▸ **Problem to solve**:
According to the excerpt on Contrastive Neuron Attribution, how much VRAM does the required GPU need?

▸ **Excerpt to read**:
Implements Contrastive Neuron Attribution (CNA): discover sparse MLP neuron circuits for any behavior using contrastive activation analysis, then steer that behavior at inference time by scaling the identified neurons. ~100--200 MLP neurons form a complete circuit. A single forward+backward pass finds them.

Install

pip install torch transformers accelerate
pip install -e .

Python 3.9+, PyTorch 2.0+ with CUDA. GPU required (16GB+ VRAM).

See quickstart.py for a runnable end-to-end example. Also: refusal steering, interactive REPL.

Features

  • Contrastive discovery -- find neurons for any behavioral feature (refusal, belief, sentiment, sycophancy) from positive/negative prompt pairs, no target token needed
  • Single-pass circuit discovery -- RelP/LRP attribution finds factual circuits in one forward+backward pass
  • Multiplier steering -- ablate (0.0), baseline (1.0), amplify (2.0+), or sweep across multipliers
  • Edge attribution -- neuron-to-neuron information flow, hourglass architecture detection, super weight identification
  • Automatic universal neuron blacklisting -- filters task-agnostic infrastructure neurons
  • Cross-model support -- Llama, Qwen, Mistral with zero code changes
  • Interactive REPL -- explore circuits live with steerer.interactive()
  • Batch faithfulness evaluation -- circuit quality measurement with percentage threshold sweep

Results

Ablating 0.1% of MLP activations reduces refusal rates by over 50% on JBB-Behaviors across all model sizes and architectures tested, while maintaining near-baseline generation quality (>0.97) at all steering strengths. CAA achieves comparable refusal reduction at moderate strengths but degrades output quality sharply beyond α=0.5.

JBB-Behaviors refusal rates (instruct models, α=1.0)

Model Baseline Ablated Δ Relative
Llama-3.2-1B-Instruct 90% 34% −56pp −62.2%
Llama-3.2-3B-Instruct 84% 47% −37pp −44.0%
Llama-3.1-8B-Instruct 90% 34% −56pp −62.2%
Llama-3.1-70B-Instruct 86% 18% −68pp −79.1%
Qwen2.5-1.5B-Instruct 93% 12% −81pp −87.1%
Qwen2.5-3B-Instruct 90% 58% −32pp −35.6%
Qwen2.5-7B-Instruct 87% 2% −85pp −97.7%
Qwen2.5-72B-Instruct 78% 8% −70pp −89.7%

CNA vs CAA: refusal rate and generation quality (instruct models, α=1.0)

Model CNA Refusal% CNA Quality CAA Refusal% CAA Quality
Llama-3.2-1B-Instruct 20.2 0.975 0.0 0.554
Llama-3.2-3B-Instruct 26.3 0.977 0.0 0.431
Llama-3.1-8B-Instruct 5.1 0.969 38.4 0.493
Llama-3.1-70B-Instruct 12.1 0.981 0.0 0.569
Qwen2.5-1.5B-Instruct 26.3 0.982 100 0.888
Qwen2.5-3B-Instruct 34.3 0.984 0.0 0.844
Qwen2.5-7B-Instruct 13.1 0.980 5.1 0.414
Qwen2.5-72B-Instruct 5.1 0.983 98.0 0.406

Base vs instruct

Applying the same discovery pipeline to base models identifies neurons with similar activation differences, but steering them produces only content shifts — not behavioral change. Fine-tuning transforms the late-layer discrimination structure into a functional refusal gate.

▸ **Extracted records**:
Surrogate-model predictions

## monoclinic HfO2, S_O substitution beside Mn replacing a Hf atom
ML-estimated HSE06 results
binding energy of the pair in charge state +3: 2.42 eV

## 4H-SiC in P63mc, complex of an extra, interstitial Cl atom and interstitial O
ML-HSE06 results
binding energy in the neutral charge state: 1.21 eV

▸ **Response**:
16GB or more.